Song also serves on the government's economic development commission. He was appointed to a two-year term by Chief Executive Leung Chun-ying in January last year.
Last night, asked if Song would be removed from the body, a government spokesman said: "The chief executive will keep an eye on the development and consider related factors."
The ethics development advisory committee directs the work of the ethics development centre, a non-profit body set up by the ICAC's community relations department. Its members represent six chambers of commerce. Song represented the Hong Kong Chinese Enterprises Association.
Formed in 1995, the centre's main goal is to "promote business ethics on a long-term basis", according to the website.
On the China Resources website three weeks ago, Song wrote about plans to conduct a "comprehensive evaluation" of the company's top leaders that would focus heavily on the "moral conduct" of senior executives.
THREE-DECADE CAREER ENDS
The firing of China Resources boss Song Lin yesterday brought to an end a career spanning three decades at one of the mainland's largest companies. Starting as an intern measuring oil deposits, he rose to general manager over the following 19 years. Four years later, at the age of 45, Song was named chairman, the highest position in a company with HK$1.13 trillion in assets.
Born in Rushan county, Shandong province, Song graduated from Tongji University with a bachelor's degree in solid mechanics.

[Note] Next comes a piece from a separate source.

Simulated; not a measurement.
{"formula": "Ca2LaIr", "space_group": "Pnma", "property": "relaxed structure and formation energy", "method": {"name": "r²SCAN", "program": "our DFT code", "known_error": "On alloys and other crystals with few anions or none in our tests, it missed measured formation enthalpies by 0.05 eV per atom and volumes by 1.5% on average. Its competing phases and elements may have used any of our builds. Put on one zero, their energies agreed within 0.13 meV per atom in nine of ten, but about one magnetic run in fifty ended in another state."}, "notes": ["A learned potential took the relaxation's first steps, and DFT finished it. No distortion of lower symmetry was looked for, except any that an order of spins or orbitals brings, so the crystal may be unstable against one.", "The values with spin–orbit coupling rest on a further run, with no atom moved. All the others leave it out. In our tests on six compounds, our DFT code and VASP differed by 0.01 eV per atom on average in the coupling's effect on the formation energy.", "The hull is built from a list of measured and predicted phases of these elements, in the same method. Most of those were relaxed by a learned potential and then loosely by DFT, which in a few left the potential's cell as it was.", "In our tests the cohesive energies of 22 transition metals missed by 0.4 eV per atom on average, and a compound carries its elements' errors in proportion.", "The states at the Fermi level are averaged over about 0.1 eV.", "The formation energy is relative to fcc Ca, double hcp La and fcc Ir."], "values": {"formation_energy_eV_per_atom": -0.421, "energy_above_hull_meV_per_atom": 19, "cohesive_energy_eV_per_atom": 4.23, "band_gap_eV": 0.0, "states_at_fermi_level_per_eV_per_atom": 0.59, "unenhanced_sommerfeld_coefficient_mJ_per_K2_per_mol_of_atoms": 1.38, "density_g_per_cm3": 5.55, "volume_Å3_per_atom": 30.78, "magnetic_order": "none", "formation_energy_with_spin_orbit_eV_per_atom": -0.399, "band_gap_with_spin_orbit_eV": 0.0, "states_at_fermi_level_with_spin_orbit_per_eV_per_atom": 0.61, "dimensions_of_bonding": 3, "is_polar": false, "nearest_neighbours_Å": {"La–Ir": 2.67, "Ca–Ir": 3.02}, "neighbours": {"Ca": "3 Ir (1 at 3.02, 1 at 3.16 and 1 at 3.35 Å), 4 Ca (1 at 3.51, 1 at 3.64 and 2 at 3.81 Å) and 3 La (1 at 3.73, 1 at 3.76 and 1 at 3.78 Å)", "La": "2 Ir at 2.67 and 2.77 Å (145° apart), 10 Ca at 3.73 to 4.04 Å and 2 La at 4.02 Å", "Ir": "2 La at 2.67 and 2.77 Å and 6 Ca (2 at 3.02, 2 at 3.16 and 2 at 3.35 Å)"}, "lowest_mixture_of_other_formulas": [{"formula": "Ca5Ir", "space_group": "Pnma", "share_of_atoms": 0.6, "formation_energy_eV_per_atom": -0.237, "structure_is_from": "the Materials Project"}, {"formula": "La5Ir3", "space_group": "P4/ncc", "share_of_atoms": 0.4, "formation_energy_eV_per_atom": -0.729, "structure_is_from": "the Materials Project"}], "energy_above_that_mixture_meV_per_atom": 12}, "structure": {"cell": {"a": 7.619, "b": 9.734, "c": 6.64}, "sites": [["Ca", "8d", 0.166, 0.0699, 0.168], ["La", "4c", 0.053, 0.25, 0.6526], ["Ir", "4c", 0.3714, 0.25, 0.4854]], "relaxed_in": "r²SCAN", "before_relaxation": {"source": "a calculated one from the Alexandria database", "space_group": "Pnma", "cell": {"a": 7.64, "b": 9.733, "c": 6.614}, "sites": [["Ca", "8d", 0.1691, 0.0685, 0.1642], ["La", "4c", 0.0483, 0.25, 0.6493], ["Ir", "4c", 0.372, 0.25, 0.4807]]}}, "notes_on_the_results": {"notes": ["The crystal lies 19 meV per atom above another structure of this formula, one from OQMD in space group Cmcm. That structure has a formation energy of −0.440 eV per atom and 31.5 Å³ per atom, and is listed with 8 atoms in its primitive cell. On its own mesh of k-points, that structure's gap is zero in r²SCAN.", "No lower state came from starting with parallel spins."]}, "run_times": {"relaxation_and_ground_state": ["The learned potential PET-MAD, first guess at the structure, which DFT may not use (16 atoms): 11 s on 4 vCPUs (AMD EPYC).", "Our DFT code, r²SCAN single point, 2 runs (16 atoms): 27 s (72 k-points, light settings) and 80 s (24 k-points, spin-polarised) on 4 vCPUs (Intel Xeon).", "Our DFT code, r²SCAN single point, 3 runs (16 atoms): from 17 s (72 k-points, spin-polarised, light settings) to 30 s (200 k-points) on 16 vCPUs, summing to 74 s.", "Our DFT code, r²SCAN relaxation (16 atoms, 90 k-points, 6 steps): 12 s on 16 vCPUs (AMD EPYC).", "Our DFT code, r²SCAN single point with band energies (16 atoms, 96 k-points, bands at 114 k-points): 29 s on 16 vCPUs (Intel Xeon).", "Our DFT code, r²SCAN single point with density of states (16 atoms, 54 k-points, 432-point k-mesh for the density of states): 30 s on 16 vCPUs (AMD EPYC).", "Our DFT code, r²SCAN+SOC single point with density of states (16 atoms, 54 k-points, 432-point k-mesh for the density of states): 1.8 min on 16 vCPUs (Intel Xeon).", "Together these used 75 vCPU-minutes."]}}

Song participated in the most critical transition periods at China Resources, as it evolved from a foreign-trade-focused company to an industrial corporation. He also witnessed its capital expansion. Under the wing of Ning Gaoning, the company's general manager at the time, Song was promoted to vice-chairman and managing director of China Resources Enterprise in 2001, with the task of boosting its perpetually low share price. Since then, he has headed four of China Resources five listed subsidiaries.